PROBLEM STATEMENT »
Look below for the line that has "Mo -5.57 8.432 25.178". Set down the lines from there through the line that has "Mo 1.121 5.036 4.141", exactly as written.
(TASK INPUT Opens)
O 0.651 -7.283 -2.936
O -1.594 -5.751 -2.9
O -1.915 -2.912 -2.926
O -1.666 -9.069 -2.83
Li 0.003 -11.841 -2.324
Li -2.55 -7.401 -2.258
Li 2.506 -7.42 -2.295
Li -0.005 -2.996 -2.218
Ta -0.001 -14.838 -1.585
Ta -2.556 -10.366 -1.578
Ta 2.557 -10.388 -1.588
Ta 0.032 -5.992 -1.636
O -0.617 -4.396 -0.662
O -0.981 -16.154 -0.608
O -0.64 -13.303 -0.616
O -3.551 -11.72 -0.64
O 1.579 -11.713 -0.598
O -0.914 -10.587 -0.599
O -3.225 -8.852 -0.608
O 1.924 -8.844 -0.621
O -1 -7.262 -0.612
O -3.485 -6.127 -0.619
O 1.659 -6.147 -0.603
O -0.919 -1.695 -0.644

A periodic cell (CLi16O47Ta16), relaxed in r2SCAN:
80
Lattice="5.1374 -8.8982 0 -5.1374 -8.8982 0 -5.1374 -2.9661 -9.201" pbc="T T T"
Li -5.164 -11.86 -9.158
Li -2.529 -16.305 -9.103
Li 0.035 -11.826 -9.091
Ta -2.624 -10.424 -8.554
Ta -7.672 -10.366 -8.495
Ta -5.115 -14.818 -8.443
Ta -5.152 -5.842 -8.431
O -2.049 -8.782 -7.753
O -4.204 -19.484 -7.611
O -1.59 -11.711 -7.58
O -4.131 -16.163 -7.469
O -1.641 -15.021 -7.492
O -4.465 -13.288 -7.492
O -6.701 -11.697 -7.513
O -4.243 -10.581 -7.54
O -7.068 -8.837 -7.483
O -4.197 -7.27 -7.469
O -4.527 -4.357 -7.471
Li -5.198 -17.81 -7.387
O -6.711 -15.06 -7.392
Li -2.524 -13.337 -6.826
Li -5.194 -8.928 -6.849
Li -2.62 -4.388 -6.844
Ta -2.679 -7.483 -6.3
Ta -5.133 -11.851 -6.17
Ta -0.096 -11.596 -6.15
Ta -2.579 -16.322 -6.122
C -0.75 -9.865 -5.484
O -0.993 -8.436 -5.505
O -3.202 -14.735 -5.217
O -6.145 -13.166 -5.213
O -1.038 -13.065 -5.174
O -3.525 -12.029 -5.176
O -5.792 -10.311 -5.219
O -3.619 -8.764 -5.222
O -6.037 -7.572 -5.184
O -3.114 -5.961 -5.204
O -3.53 -3.141 -5.193
O -3.441 -17.577 -5.025
Li -0.003 -14.754 -4.612
Li -7.667 -10.399 -4.601
Li -2.667 -10.383 -4.476
Li -5.026 -14.656 -4.427
Ta -2.528 -13.314 -3.883
Ta -5.151 -8.882 -3.868
Ta -2.606 -4.409 -3.918
Ta 0.074 -9.001 -3.742
O 0.564 -7.275 -3.046
O -1.655 -18.011 -2.893
O -1.563 -14.648 -2.901
O 0.906 -13.556 -2.941
O -4.221 -13.511 -2.922
O -1.923 -11.794 -2.869
O 0.989 -10.365 -2.851
O -4.127 -10.197 -2.886
O -4.472 -7.367 -2.905
O -1.593 -5.741 -2.927
O -1.899 -2.92 -2.899
O -1.609 -9.092 -2.829
Relaxed structures from a DFT study of these cases:
- a 2-atom Al cluster on Si(111), with one CH3 on each top Si atom
- a single Al adatom on Si(111), with one CH3 on each top Si atom
- a 3-atom Al cluster on Si(111), with one CH3 on each top Si atom
- a 4-atom Al cluster on Si(111), with one CH3 on each top Si atom
- a 5-atom Al cluster on Si(111), with one CH3 on each top Si atom
- a 6-atom Al cluster on Si(111), with one CH3 on each top Si atom

They can include metastable forms and reference structures, such as a clean host or a free molecule. Learned potentials proposed many of the starting structures, and made any amorphous part.

A slab (Al5C9H36Si54, net moment 1 μB), relaxed in PBEsol with the first 27 atoms held:
104
Lattice="11.531 0 0 -5.7655 9.9861 0 0 0 29.4" pbc="T T F"
H 1.919 1.111 2
H 5.762 1.111 2
H 9.606 1.111 2
H -0.003 4.44 2
H 3.841 4.44 2
H 7.684 4.44 2
H -1.925 7.769 2
H 1.919 7.769 2
H 5.762 7.769 2
Si 1.919 1.111 3.496
Si 5.762 1.111 3.496
Si 9.606 1.111 3.496
Si -0.003 4.44 3.496
Si 3.841 4.44 3.496
Si 7.684 4.44 3.496
Si -1.925 7.769 3.496
Si 1.919 7.769 3.496
Si 5.762 7.769 3.496
Si 3.841 0.002 4.28
Si 7.684 0.002 4.28
Si 11.528 0.002 4.28
Si 1.919 3.33 4.28
Si 5.762 3.33 4.28
Si 9.606 3.33 4.28
Si -0.003 6.659 4.28
Si 3.841 6.659 4.28
Si 7.684 6.659 4.28
Si -0.002 0.003 6.625
Si 3.841 0.003 6.625
Si 7.683 0.003 6.625
Si 1.918 3.33 6.625
Si 5.762 3.33 6.625
Si 9.606 3.331 6.626
Si -0.004 6.66 6.625
Si 3.841 6.659 6.625
Si 7.685 6.659 6.625
Si -0.004 2.221 7.408
Si 3.84 2.221 7.408
Si 7.684 2.221 7.408
Si -1.925 5.55 7.407
Si 1.918 5.549 7.404
Si 5.763 5.549 7.404

Mo 3.345 5.652 19.582
Mo 1.115 13.041 19.582
Mo -5.567 8.348 20.069
Mo -1.113 8.349 20.071
Mo 3.342 8.347 20.069
Mo 1.117 3.649 20.555
Mo -1.112 11.039 20.554
Mo 3.343 11.038 20.556
Mo -3.341 6.333 21.032
Mo 1.115 6.334 21.033
Mo 5.571 6.333 21.03
Mo -1.112 1.645 21.52
Mo -3.34 9.036 21.519
Mo 1.116 9.036 21.519
Mo -1.113 4.312 21.975
Mo 3.343 4.313 21.974
Mo 1.114 11.702 21.974
Mo -5.569 6.986 22.431
Mo -1.113 6.988 22.433
Mo 3.343 6.987 22.431
Mo 1.115 2.317 22.942
Mo -1.113 9.706 22.941
Mo 3.343 9.706 22.942
Mo -3.342 4.942 23.388
Mo 1.114 4.942 23.388
Mo -1.115 12.331 23.388
Mo -3.342 7.699 23.834
Mo 1.115 7.699 23.834
Mo 5.57 7.698 23.833
Mo -1.114 2.978 24.475
Mo -3.342 10.367 24.474
Mo 1.114 10.367 24.475
Mo -1.113 5.624 24.769
Mo 3.343 5.624 24.769
Mo 1.115 13.013 24.769

A periodic cell (Mo168O), relaxed in r2SCAN with the first 24 atoms held:
169
Lattice="6.6838 7.3892 0 -6.6838 7.3892 0 0 0 27.1508" pbc="T T T"
Mo -1.114 4.393 0.204
Mo 3.342 4.393 0.204
Mo -5.57 7.175 0.159
Mo -1.114 7.175 0.159
Mo 3.342 7.175 0.159
Mo 1.114 11.782 0.204
Mo -1.114 1.754 0.411
Mo -3.342 9.143 0.411
Mo 1.114 9.143 0.411
Mo -3.342 6.43 1.465
Mo 1.114 6.43 1.465
Mo 5.57 6.43 1.465
Mo -3.342 3.718 1.669
Mo 1.114 3.717 1.669
Mo -1.114 11.107 1.669
Mo -5.57 8.432 25.178
Mo -1.114 8.432 25.178
Mo 3.342 8.432 25.178
Mo 1.114 3.627 25.896
Mo -1.114 11.016 25.896
Mo 3.342 11.016 25.896
Mo -3.342 6.364 26.037
Mo 1.114 6.364 26.037
Mo 5.57 6.364 26.037
Mo -5.565 8.514 2.283
Mo -1.11 8.513 2.285
Mo 3.346 8.513 2.284
Mo -1.11 5.712 2.749
Mo 3.345 5.712 2.749
Mo 1.118 13.101 2.75
Mo -1.11 3.066 3.084
Mo -3.338 10.456 3.084
Mo 1.118 10.455 3.083
Mo -3.334 7.782 3.657
Mo 1.122 7.781 3.659
Mo 5.577 7.781 3.657
Mo -3.335 5.035 4.142
Mo 1.121 5.036 4.141
Mo -1.107 12.425 4.142
Mo 1.124 2.394 4.566
Mo -1.103 9.784 4.566
Mo 3.353 9.783 4.566
Mo -5.559 7.075 5.066
Mo -1.103 7.075 5.068
Mo 3.352 7.075 5.069
Mo -1.103 4.387 5.542
Mo 3.354 4.388 5.54
Mo 1.127 11.776 5.543
Mo -1.102 1.716 5.997
Mo -3.328 9.106 5.997
Mo 1.127 9.105 5.997
Mo -3.326 6.408 6.481
Mo 1.129 6.406 6.484
Mo 5.585 6.408 6.479
Mo -3.326 3.714 6.961
Mo 1.13 3.717 6.957
Mo -1.099 11.106 6.959
Mo -5.553 8.416 7.434
Mo -1.096 8.416 7.435
Mo 3.361 8.416 7.438
Mo -1.096 5.715 7.923
Mo 3.359 5.72 7.925
Mo 1.133 13.106 7.916
Mo -1.091 3.046 8.378
Mo -3.321 10.436 8.373
Mo 1.136 10.432 8.38
Mo 5.593 7.747 8.85
Mo -3.318 7.745 8.85
Mo 1.133 7.747 8.852
Mo -1.094 12.43 9.344
Mo -3.316 5.033 9.35
Mo 1.137 5.037 9.355
Mo 1.139 2.401 9.77
Mo -1.089 9.787 9.776
Mo 3.37 9.776 9.787
Mo -5.541 7.04 10.252
Mo -1.082 7.043 10.259
Mo 3.368 7.042 10.267
Mo -1.085 4.365 10.841
Mo 3.371 4.371 10.836
Mo 1.136 11.747 10.809
Mo -1.081 1.718 11.176
Mo -3.295 9.117 11.165
Mo 1.148 9.104 11.178
Mo -3.317 6.305 11.645
Mo 1.146 6.316 11.633
Mo 5.591 6.327 11.64
Mo -3.307 3.698 12.251
Mo 1.142 3.722 12.263
Mo -1.08 11.114 12.256
Mo -5.507 8.436 12.413
Mo -1.067 8.402 12.461
Mo 3.393 8.39 12.489
Mo 1.244 13.059 13.353
Mo -1.12 5.671 13.487
Mo 3.406 5.674 13.497
Mo -1.083 2.988 13.728
Mo -3.32 10.424 13.716
Mo 1.138 10.42 13.711
Mo 1.149 7.613 13.779
Mo 5.677 7.617 13.802
Mo -3.261 7.656 13.769
Mo -5.46 8.513 15.011
O 0.4 13.992 15.007
Mo -1.084 8.406 15.059
Mo 3.361 8.395 15.058
Mo -3.33 3.762 15.19
Mo 1.129 3.794 15.185
Mo -1.125 11.057 15.193
Mo -3.303 6.341 15.908
Mo 1.102 6.337 15.931
Mo 5.308 6.231 15.987
Mo -1.119 1.775 16.324
Mo -3.328 9.131 16.343
Mo 1.12 9.136 16.331
Mo -1.123 4.394 16.624
Mo 3.299 4.37 16.632
Mo 1.096 11.739 16.644
Mo -5.624 7.053 17.229
Mo -1.121 7.048 17.265
Mo 3.294 7.071 17.309
Mo 1.101 2.414 17.703
Mo -1.134 9.788 17.73
Mo 3.336 9.817 17.712
Mo -3.359 5.047 18.15
Mo 1.095 5.042 18.171
Mo -1.143 12.409 18.2
Mo -3.369 7.74 18.664
Mo 1.099 7.758 18.688
Mo 5.55 7.751 18.661
Mo -1.124 3.034 19.131
Mo -3.362 10.411 19.143
Mo 1.103 10.431 19.126
Mo -1.129 5.694 19.58
Mo 3.322 5.689 19.597
Mo 1.099 13.087 19.57
Mo -5.588 8.384 20.053
Mo -1.122 8.392 20.075
Mo 3.329 8.404 20.085
Mo 3.331 11.079 20.547
Mo 1.1 3.684 20.55
Mo -1.125 11.074 20.557
Mo -3.354 6.371 21.029
Mo 1.101 6.368 21.042
Mo 5.558 6.371 21.035
Mo -1.125 1.68 21.52
Mo -3.354 9.065 21.517
Mo 1.105 9.073 21.528
Mo -1.124 4.339 21.971
Mo 3.331 4.337 21.978
Mo 1.107 11.729 21.97
Mo -5.579 7.012 22.424
Mo -1.123 7.013 22.43
Mo 3.334 7.013 22.431
Mo 1.105 2.335 22.935
Mo -1.123 9.728 22.944
Mo 3.337 9.731 22.945
Mo -3.349 4.963 23.384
(TASK INPUT Closes)
ANSWER TO THIS EXERCISE »
Mo -5.57 8.432 25.178
Mo -1.114 8.432 25.178
Mo 3.342 8.432 25.178
Mo 1.114 3.627 25.896
Mo -1.114 11.016 25.896
Mo 3.342 11.016 25.896
Mo -3.342 6.364 26.037
Mo 1.114 6.364 26.037
Mo 5.57 6.364 26.037
Mo -5.565 8.514 2.283
Mo -1.11 8.513 2.285
Mo 3.346 8.513 2.284
Mo -1.11 5.712 2.749
Mo 3.345 5.712 2.749
Mo 1.118 13.101 2.75
Mo -1.11 3.066 3.084
Mo -3.338 10.456 3.084
Mo 1.118 10.455 3.083
Mo -3.334 7.782 3.657
Mo 1.122 7.781 3.659
Mo 5.577 7.781 3.657
Mo -3.335 5.035 4.142
Mo 1.121 5.036 4.141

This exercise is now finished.